#### [Task description]
According to the column on 64 bit CPU architecture, what is the smaller memory called in which data is stored and prepared for processing once it reaches the CPU?

#### [Excerpted passage]
┌────────
In this column, you’ve frequently heard me echo the refrain that "past is future", and that there is "nothing new under the sun." My peers in the computer industry wonder if I am quite right in the head when I make such declarations. I think some clarification is needed: Truly new uses of existing and emerging technology are happening all the time. Markets are being inundated by amazing innovations. No argument from me on these points.
But what isn’t new (and what interests me the most) is the way PC companies exhibit habits of business culture and ethics that were old when the Judeo-Christian Patriarch Jacob stiffed his uncle Laban over some sheep, circa 2200 BC. The modern equivalents have changed little. An example is Intel driving the market to Slot 1 to strangle competitors AMD & Cyrix. And Microsoft? Bill & Co. are following the finest tradition of 1890’s robber barons. That is how nothing is "new." New can, same spam.
With that point clarified, let’s move on to this month’s dirt: 64 bit CPU architecture. This is going to be some acronym heavy material dealing with how the brains of your bit-box work, so we need to cover some history and definitions first.
Architecture can refer to either hardware or software and defines the basic process and constraints of how the computer Central Processing Units (CPU) queues up data to be processed. The motherboard bus is the data highway between components on the motherboard.
A few years ago it was fashionable to judge a computer’s "speed" by the number of Megahertz (or millions of cycles per second, MHz) of the CPU. This has always been a useless benchmark, as there are many other components that must also be measured to determine a computer’s speed. Like a big engine in a car with only one gear, measuring by only one criteria is misleading and a costly mistake.
Like most products or systems, innovations in technology follow cyclical and, in some cases, oscillating advancement patterns. For computing the cycle is:
New Architecture, faster processor, more memory, bigger hard drive, faster bus, start over.
How do processors work? Basically like a bureaucracy. (I saw the libertarian in the back row flinch.) Data, stored on the hard drive is routed from the drive to the memory, via the bus. How fast it gets from one to another depends on how "wide" the bus is, measured in bits, and how "fast" it is, measured in MHz. When called for, the data again travels out onto the bus, over to the CPU, where it is again stored in a smaller memory called the cache, where it is prepared for processing. The compiler (sort of like a music conductor) decides what pieces of data should go first, and when. The data is then sent from the cache to the actual processor and falls out the other side as usable information, where it is again sent through the bus, and then off to its final destination, be that the screen, printer or other peripheral. The speed at which it is processed is again determined by the "fast" and "wide" measurements of the processor.
Like a bureaucracy, no?
└────────
#### [Data listing]
┌────────
Simulation summary

rock-salt GaN in Fm-3m, no. 225, under biaxial strain of +3% in the (110) plane; GGA-PBEsol (remark: without LO-TO splitting); highest Γ-point phonon frequency 218 cm^-1 [experiment: unstrained GaN (F-43m): highest zone-centre phonon 552 cm⁻¹]
solid hydrogen peroxide (HO), under biaxial strain of +0.8% in the (110) plane; LDA (remark: doubtful: the cell may not be fully relaxed; without LO-TO splitting); highest Γ-point phonon frequency 2530 cm^-1
Ca4PtPd in C2/m, no. 12; GGA-PBEsol (remark: without LO-TO splitting); highest Γ-point phonon frequency 198 cm^-1
CsLiMnTe2 in I-4m2, no. 119, under biaxial strain of +0.8% in the (001) plane; HSE (remark: not the ground state; without LO-TO splitting); highest Γ-point phonon frequency 300 cm^-1
KTaO3 in R-3, no. 148; HSE (remark: without LO-TO splitting); highest Γ-point phonon frequency 801 cm^-1 [experiment: KTaO3 (cubic perovskite, Pm-3m): highest zone-centre phonon 838 cm⁻¹ (295 K, infrared reflectance)]
Mn3Ni in Pm-3m; optB86b-vdW (remark: doubtful; without LO-TO splitting); highest Γ-point phonon frequency 263 cm^-1
Ir4NiSi2 in R-3m, no. 166, under biaxial strain of +4.5% in the (0001) plane; PET-OMAD-S (machine-learned potential) (remark: without LO-TO splitting); highest Γ-point phonon frequency 399 cm^-1
Heusler Co2MnSb; r²SCAN (remark: without LO-TO splitting); highest Γ-point phonon frequency 240 cm^-1
Pd9AlIn2 in Immm, no. 71; r²SCAN (remark: without LO-TO splitting); highest Γ-point phonon frequency 247 cm^-1
La3Sb2Se in P-3m1; PET-OMat-S (machine-learned potential) (remark: without LO-TO splitting); highest Γ-point phonon frequency 147 cm^-1
AcLuTe3 in Cmcm, no. 63; r²SCAN (remark: without LO-TO splitting); highest Γ-point phonon frequency 159 cm^-1
rhombohedral BiFeO3 in R3c; PBEsol0 (remark: without LO-TO splitting); highest Γ-point phonon frequency 693 cm^-1 [experiment: highest zone-centre phonon 598.84 cm⁻¹ (R3c, E mode, highest Raman-active mode)]
LaCuAlSi2 in I4mm, no. 107; GGA-PBEsol (remark: without LO-TO splitting); highest Γ-point phonon frequency 355 cm^-1
CaLaGa4 in Imm2; GGA-PBEsol (remark: without LO-TO splitting); highest Γ-point phonon frequency 207 cm^-1
BeAl2SiP4 in I-42m, no. 121; GGA-PBEsol (remark: without LO-TO splitting); highest Γ-point phonon frequency 550 cm^-1
RbMgSbI6 in P312, no. 149, under an applied pressure of 2 GPa; PET-OMAD-S (machine-learned potential) (remark: without LO-TO splitting); highest Γ-point phonon frequency 237 cm^-1
KLuO2 in R3m; r²SCAN (remark: without LO-TO splitting); highest Γ-point phonon frequency 503 cm^-1
Sc4PdNi2Cu in R-3m, no. 166, under biaxial strain of +1% in the (10-10) plane; GGA-PBEsol (remark: without LO-TO splitting); highest Γ-point phonon frequency 258 cm^-1
Pb2SeTe in P4/nmm, no. 129, +2.4% (001) biaxial strain, out-of-plane dimension fixed; r²SCAN (remark: without LO-TO splitting); highest Γ-point phonon frequency 124 cm^-1
Ca4Sn2SeO7 in Pm; r²SCAN (remark: without LO-TO splitting); highest Γ-point phonon frequency 609 cm^-1
Y2SiS in P4/mmm, no. 123, keeping the Y2SiSe lattice; r²SCAN (remark: without LO-TO splitting); highest Γ-point phonon frequency 283 cm^-1
Pt3Cd in P4/mmm, no. 123; SevenNet-l3i5 (machine-learned potential) (remark: without LO-TO splitting); highest Γ-point phonon frequency 166 cm^-1
HgZn7S6Te2 in P3m1, no. 156, under biaxial strain of +1% in the (0001) plane; r²SCAN (remark: without LO-TO splitting); highest Γ-point phonon frequency 334 cm^-1
B5N2P2As in Imm2, no. 44; r²SCAN+D4 (remark: without LO-TO splitting); highest Γ-point phonon frequency 941 cm^-1
Zn2Si in Fm-3m; LDA (remark: without LO-TO splitting); highest Γ-point phonon frequency 258 cm^-1
ZnIn4N4S in R3m, no. 160; PET-OMAD-S (machine-learned potential) (remark: without LO-TO splitting); highest Γ-point phonon frequency 582 cm^-1
Hf3S5Te in P3m1, no. 156; rVV10 (remark: without LO-TO splitting); highest Γ-point phonon frequency 313 cm^-1
HfZrB4 in Pmmm, no. 47; GGA-PBEsol (remark: without LO-TO splitting); highest Γ-point phonon frequency 813 cm^-1
Al6As5Sb in P3m1, no. 156, under biaxial strain of +3% in the (0001) plane; GGA-PBEsol (remark: without LO-TO splitting); highest Γ-point phonon frequency 368 cm^-1
SnPbGe2 in Pmc21, no. 26; r²SCAN (remark: without LO-TO splitting); highest Γ-point phonon frequency 226 cm^-1
HfSn4S10 in C2/m, no. 12; r²SCAN+rVV10 (remark: without LO-TO splitting); highest Γ-point phonon frequency 341 cm^-1
CsNaH4N2 in Pm, no. 6; r²SCAN (remark: without LO-TO splitting); highest Γ-point phonon frequency 3475 cm^-1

Simulation summary

When the gas-phase formation of Ni(CH$_{2}$CHCH$_{2}$)(CH$_{3}$) and Al(CH$_{2}$CHCH$_{2}$)(CH$_{3}$)$_{2}$ from Ni(CH$_{2}$CHCH$_{2}$)$_{2}$ and Al(CH$_{3}$)$_{3}$ via ligand exchange is calculated with collision-limit rate theory on ωB97M-V//ωB97X-D3(BJ) (remark: not checked against measurements; no saddle was found, and the real rate may be far lower; one step's saddle wasn't found in DFT), the log₁₀ of the upper-bound fraction of reactive collisions at 100 °C (infinite-pressure limit) is -17.3, the log₁₀ of the upper-bound fraction of reactive collisions at 200 °C (infinite-pressure limit) is -13.2, the log₁₀ of the upper-bound fraction of reactive collisions at 300 °C (infinite-pressure limit) is -10.6 and the log₁₀ of the upper-bound fraction of reactive collisions at 400 °C (infinite-pressure limit) is -8.7.
We ran collision-limit rate theory on ωB97M-V//ωB97X-D3(BJ) on the gas-phase formation of MoHI$_{3}$ and BH$_{2}$I from MoI$_{4}$ and BH$_{3}$ via ligand exchange (remark: not checked against measurements; no saddle was found, and the real rate may be far lower) and found that its log₁₀ of the upper-bound fraction of reactive collisions at 100 °C (infinite-pressure limit) is -4.8, its log₁₀ of the upper-bound fraction of reactive collisions at 200 °C (infinite-pressure limit) is -3.3, its log₁₀ of the upper-bound fraction of reactive collisions at 300 °C (infinite-pressure limit) is -2.4 and its log₁₀ of the upper-bound fraction of reactive collisions at 400 °C (infinite-pressure limit) is -1.7.
When the gas-phase protolysis ScBr3 + HI → ScBr2I + HBr is calculated with collision-limit rate theory on ωB97M-V//ωB97X-D3(BJ) (remark: this method missed its lab check on rates; no saddle was found, and the real rate may be far lower), the log₁₀ of the upper-bound fraction of reactive collisions at 100 °C (infinite-pressure limit) is -1.5, the log₁₀ of the upper-bound fraction of reactive collisions at 200 °C (infinite-pressure limit) is -1.1, the log₁₀ of the upper-bound fraction of reactive collisions at 300 °C (infinite-pressure limit) is -0.8 and the log₁₀ of the upper-bound fraction of reactive collisions at 400 °C (infinite-pressure limit) is -0.7.
When the gas-phase formation of Nb(C$_{2}$H$_{5}$)F$_{4}$ and Zn(C$_{2}$H$_{5}$)F from NbF$_{5}$ and Zn(C$_{2}$H$_{5}$)$_{2}$ via ligand exchange is calculated with collision-limit rate theory on ωB97M-V//ωB97X-D3(BJ) (remark: not checked against measurements; no saddle was found, and the real rate may be far lower), the log₁₀ of the upper-bound fraction of reactive collisions at 100 °C (infinite-pressure limit) is -4.1, the log₁₀ of the upper-bound fraction of reactive collisions at 200 °C (infinite-pressure limit) is -3.1, the log₁₀ of the upper-bound fraction of reactive collisions at 300 °C (infinite-pressure limit) is -2.5 and the log₁₀ of the upper-bound fraction of reactive collisions at 400 °C (infinite-pressure limit) is -2.0.
When the reaction of GaF$_{3}$ with N$_{2}$H$_{4}$ to form Ga(NH$_{2}$NH)F$_{2}$ and HF in the gas phase is calculated with collision-limit rate theory on ωB97M-V//ωB97X-D3(BJ) (remark: this method missed its lab check on rates; no saddle was found, and the real rate may be far lower; the pair may be trapped as a complex), the log₁₀ of the upper-bound fraction of reactive collisions at 100 °C (infinite-pressure limit) is -4.4, the log₁₀ of the upper-bound fraction of reactive collisions at 200 °C (infinite-pressure limit) is -3.5, the log₁₀ of the upper-bound fraction of reactive collisions at 300 °C (infinite-pressure limit) is -2.9 and the log₁₀ of the upper-bound fraction of reactive collisions at 400 °C (infinite-pressure limit) is -2.4.
We ran collision-limit rate theory on ωB97M-V//ωB97X-D3(BJ) on the gas-phase formation of ScHCl$_{2}$ and SiCl(CH$_{3}$)$_{3}$ from ScCl$_{3}$ and SiH(CH$_{3}$)$_{3}$ via ligand exchange (remark: not checked against measurements; no saddle was found, and the real rate may be far lower) and found that its log₁₀ of the upper-bound fraction of reactive collisions at 100 °C (infinite-pressure limit) is -13.2, its log₁₀ of the upper-bound fraction of reactive collisions at 200 °C (infinite-pressure limit) is -10.2, its log₁₀ of the upper-bound fraction of reactive collisions at 300 °C (infinite-pressure limit) is -8.3 and its log₁₀ of the upper-bound fraction of reactive collisions at 400 °C (infinite-pressure limit) is -6.9.
We ran collision-limit rate theory on ωB97M-V//ωB97X-D3(BJ) on the gas-phase formation of HfHI$_{3}$ and AlH$_{2}$I from HfI$_{4}$ and AlH$_{3}$ via ligand exchange (remark: not checked against measurements; no saddle was found, and the real rate may be far lower) and found that its log₁₀ of the upper-bound fraction of reactive collisions at 100 °C (infinite-pressure limit) is -3.0, its log₁₀ of the upper-bound fraction of reactive collisions at 200 °C (infinite-pressure limit) is -1.9, its log₁₀ of the upper-bound fraction of reactive collisions at 300 °C (infinite-pressure limit) is -1.2 and its log₁₀ of the upper-bound fraction of reactive collisions at 400 °C (infinite-pressure limit) is -0.8.
We ran collision-limit rate theory on ωB97M-V//ωB97X-D3(BJ) on the gas-phase ligand exchange Sc(MeCp)3 + AlH3 → ScH(MeCp)2 + AlH2(MeCp) (remark: not checked against measurements; no saddle was found, and the real rate may be far lower; the pair may be trapped as a complex) and found that its log₁₀ of the upper-bound fraction of reactive collisions at 100 °C (infinite-pressure limit) is -0.2 and its log₁₀ of the upper-bound fraction of reactive collisions at 200 °C (infinite-pressure limit) is -0.1.
We ran collision-limit rate theory on ωB97M-V//ωB97X-D3(BJ) on the gas-phase protolysis ScCl3 + CH3OH → Sc(CH3O)Cl2 + HCl (remark: this method missed its lab check on rates; no saddle was found, and the real rate may be far lower; the pair may be trapped as a complex) and found that its log₁₀ of the upper-bound fraction of reactive collisions at 100 °C (infinite-pressure limit) is -0.9, its log₁₀ of the upper-bound fraction of reactive collisions at 200 °C (infinite-pressure limit) is -0.7, its log₁₀ of the upper-bound fraction of reactive collisions at 300 °C (infinite-pressure limit) is -0.6 and its log₁₀ of the upper-bound fraction of reactive collisions at 400 °C (infinite-pressure limit) is -0.5.
When the gas-phase formation of HfCl$_{3}$I and AlClI$_{2}$ from HfCl$_{4}$ and AlI$_{3}$ via ligand exchange is calculated with collision-limit rate theory on ωB97M-V//ωB97X-D3(BJ) (remark: not checked against measurements; no saddle was found, and the real rate may be far lower), the log₁₀ of the upper-bound fraction of reactive collisions at 100 °C (infinite-pressure limit) is -0.2, the log₁₀ of the upper-bound fraction of reactive collisions at 200 °C (infinite-pressure limit) is -0.2, the log₁₀ of the upper-bound fraction of reactive collisions at 300 °C (infinite-pressure limit) is -0.1 and the log₁₀ of the upper-bound fraction of reactive collisions at 400 °C (infinite-pressure limit) is -0.1.
When the ligand-exchange channel of the gas-phase HfF$_{4}$ + SiH$_{3}$N(CH$_{3}$)$_{2}$ reaction leading to Hf(N(CH$_{3}$)$_{2}$)F$_{3}$ + SiH$_{3}$F is calculated with collision-limit rate theory on ωB97M-V//ωB97X-D3(BJ) (remark: not checked against measurements; no saddle was found, and the real rate may be far lower; a second search found a slower path, over a saddle), the log₁₀ of the upper-bound fraction of reactive collisions at 100 °C (infinite-pressure limit) is -3.2, the log₁₀ of the upper-bound fraction of reactive collisions at 200 °C (infinite-pressure limit) is -2.5, the log₁₀ of the upper-bound fraction of reactive collisions at 300 °C (infinite-pressure limit) is -2.1 and the log₁₀ of the upper-bound fraction of reactive collisions at 400 °C (infinite-pressure limit) is -1.8.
└────────
#### [Solution to this problem]
The cache.